Problem
Private cars account for approximately 13% of Europe’s total greenhouse gas emissions.
Yet climate impact is only part of the problem.
For everyday mobility, cars are fundamentally inefficient and oversized.
A typical car consumes around 10 to 100 times more energy per kilometer than a bicycle, while carrying on average 1.4 people in a 5-seat vehicle.
Most of the climate impact of cars comes from ordinary daily use: roughly 80% of car kilometres and thus emissions, are accumulated on days with less than 50 km of driving. These journeys rarely require long range, high speed, or large payloads, yet they are made with vehicles weighing over a ton and designed for highways.
This mismatch creates cascading effects:
- Traffic congestion, because large vehicles occupy too much road space compared the number of people moved.
- Parking shortages, as each trip requires storage at both ends.
- Noise and danger, particularly in dense urban environments.
Cars also impose a heavy land footprint.
Roads, parking spaces, and safety margins reshape cities around the car’s worst-case size.
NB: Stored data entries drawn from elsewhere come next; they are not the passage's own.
compound & space group & system & functional & volume [Å³ per atom] & expt. \\
\hline
MgZn$_{3}$S$_{3}$Se & Amm2 & biaxial ε$_{∥}$ = -1%, (001) plane & DFT (r2SCAN) & 21 & - \\
ZrIr$_{2}$Zn & P4/mmm & biaxial ε$_{∥}$ = -1.5%, (110) plane & hybrid DFT (HSE06) & 15 & - \\
Cu3N & Pm-3m & -1.5% uniaxial strain along [111] & AM05 & 13 & unstrained Cu3N (Pm-3m): volume = 13.87 Å³/atom (diffraction) \\
TiPt$_{5}$P & P4/mmm & - & DFT (r2SCAN) & 15 & - \\
argutite (GeO$_{2}$) & - & - & DFT-PBEsol & 9 & volume = 9.20 Å³/atom (diffraction) \\
Ru$_{4}$GeSi & P4/mmm & - & rev-vdW-DF2 & 15 & - \\
CuPd$_{2}$ & I4/mmm & - & DFT-PBEsol & 14 & - \\
WRu$_{3}$Co$_{2}$ & P$\bar{6}$m2 & - & SevenNet-0 (machine-learned potential) & 14 & - \\
SrPtGe$_{3}$ & I4mm & - & DFT (LDA) & 20 & - \\
Ti$_{2}$Pt$_{2}$GeSi & P$\bar{4}$m2 & biaxial ε$_{∥}$ = +2.4%, (001) plane & SevenNet-l3i5 (machine-learned potential) & 18 & - \\
Ta$_{2}$Ti$_{5}$ & I4/mmm & - & rMS-RPBEl & 18 & - \\
2H-NbS$_{2}$ & - & biaxial ε$_{∥}$ = +2.4%, (0001) plane & BEEF-vdW & 22 & - \\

Urban space is consumed by vehicles, pushing destinations farther apart and reinforcing car dependency.
Alternatives for short trips exist like bikes and e-bikes or public transport yet they are not widely adopted. Furthermore, in rural areas, options are often even more limited: low population density can make public transport economically unviable, and distances are often too great for bikes or e-bikes to be practical. This is not a failure of individuals, but of systems and design: in cities, habits, perceived safety, physical effort, exposure to weather, time variability, and the cognitive load of trip chaining favor the car; in rural areas, long distances and limited transport options make it the only feasible choice, even if inefficient.
The core issue is not that people choose cars.
It is that cars have become the default solution to problems they were never meant to solve.